In particular, the dashboards under “Kubernetes / Compute Resources” in the “General” folder were very useful for understanding cluster CPU, memory, and network usage at the namespace, pod, and container level. The “Node Exporter” dashboards showed detailed hardware-level metrics for each node such as disk I/O, network traffic, and system load, which helped with infrastructure monitoring.
Exploring Logs with Loki
You can centrally explore all container logs in the cluster using the Loki data source in Grafana. Loki uses a query language called LogQL to filter and search logs.
Basic Log Queries
For logs, I mostly used Grafana’s “Explore” view with the Loki data source. These were the query patterns I found most useful:
Viewing logs for a specific namespace:
{namespace="kube-system"}
Viewing logs for a specific pod:
{namespace="argocd", pod=~"argocd-server.*"}
Filtering only error logs:
{namespace="traefik"} |= "error"
Viewing logs within a specific time range:
{namespace="default"} |= "timeout" | json
Through Loki, you can centrally manage logs distributed across multiple pods and nodes, and quickly identify the cause of issues using LogQL queries.
Conclusion
This post covered how I added Kube-Prometheus-Stack and Loki-Stack to the homelab Kubernetes cluster so I could see both metrics and logs in one place.

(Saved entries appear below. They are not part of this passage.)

DFT results

| compound | symmetry | system | method | remark | surface energy [J/m²] |
|---|---|---|---|---|---|
| CaMgIn | Pnma | (001) surface plane, film thickness 17.5 Å | MACE-MPA-0 (machine-learned potential) | - | 0.70 |
| Cu₃Si (tricopper silicide) | Pm3̄m | (111) surface plane, film thickness 6.2 Å | HSE06 | doubtful: it includes the strain energy of another functional's geometry | 1.01 |
| MgIr₂Sn₂ | P3̄m1 | (0001) surface plane, film thickness 10.8 Å | PBEsol | - | 0.93 |
| PbO₂ (plumbic oxide) | C2/m | (001) surface plane, film thickness 8.4 Å | PBEsol | - | 0.75 |
| Tl₂MnSnTe₄ | I4̄2m | (100) surface plane, film thickness 12.6 Å | r2SCAN | not the ground state | 0.18 |
| HfPdNi | I4mm | (110) surface plane, film thickness 6.9 Å | PET-OMat-S (machine-learned potential) | - | 1.53 |
| perovskite calcium metastannate | - | (100) surface plane, film thickness 11.4 Å | N12 | doubtful: it includes the strain energy of another functional's geometry | 1.26 |
| RbAuS2 | P4/mbm | (101) surface, 14.5 Å film | PET-OMat-S (machine-learned potential) | - | 0.54 |
| CaPtAuAl₂ | P4/nmm | (100) surface plane, film thickness 8.6 Å | HISS+SOC | doubtful: it includes the strain energy of another functional's geometry | 1.14 |
| TiCoNiZn | F4̄3m | (110) surface plane, film thickness 8.1 Å | LDA | doubtful: it includes the strain energy of another functional's geometry | 2.23 |
| TaAu₅ | P4/mmm | (110) surface plane, film thickness 8.2 Å | r2SCAN | - | 1.37 |
| SrZnF4 | I41/a | (001) surface, 5.8 Å film | MACE-MPA-0 (machine-learned potential) | - | 0.43 |
| SrAs₂O₆ | P6₃/mcm | (101̄1) surface plane, film thickness 5.9 Å | HSE06 | - | 0.76 |
| Mg2CdZnO4 | Cm | (010) surface, 8.3 Å film | LDA | doubtful: it includes the strain energy of another functional's geometry | 1.39 |
| MgTlO₆I | P312 | (112̄0) surface plane, film thickness 5.2 Å | r2SCAN | - | 1.11 |
| SrY₄In₅ | P4/mmm | (110) surface plane, film thickness 8.0 Å | WC | doubtful: it includes the strain energy of another functional's geometry | 0.97 |
| Na₂CdSiSe₄ | I4̄2m | (001) surface plane, film thickness 9.9 Å | HSE06 | - | 0.71 |
| Rb₃RhH₆ | Fm3̄m | (110) surface plane, film thickness 9.1 Å | PBEsol | - | 0.38 |
| SrTiF₆ (strontium fluorotitanate) | R3̄m | (112̄0) surface plane, film thickness 3.6 Å | HSE06 | - | 0.17 |
| Ca₂RhGeSn | C2/m | (010) surface plane, film thickness 8.8 Å | r2SCAN+D3(BJ) | doubtful: it includes the strain energy of another functional's geometry | 1.24 |
| HfMoSi | P6̄2m | (101̄0) surface plane, film thickness 12.1 Å | PBEsol | - | 2.59 |
| Ta6Mo5Co | Immm | (001) surface, 20.2 Å film | r2SCAN | - | 3.03 |
| Ni₂SeTe₂ | P1̄ | (001) surface plane, film thickness 14.9 Å | r2SCAN | - | 0.20 |
| RbCrI₃ | C2/m | (100) surface plane, film thickness 6.8 Å | PBEsol | - | 0.08 |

This concludes the homelab Kubernetes series. At this point, I had completed a full homelab Kubernetes environment, covering everything from the basic cluster setup to an ArgoCD GitOps environment, Longhorn distributed storage, the Traefik ingress controller, Vault secret management, a CI/CD pipeline, and a monitoring system built with Prometheus, Grafana, and Loki. With this infrastructure as a foundation, I could test and develop various projects in a production-like Kubernetes environment without the cost burden of cloud services.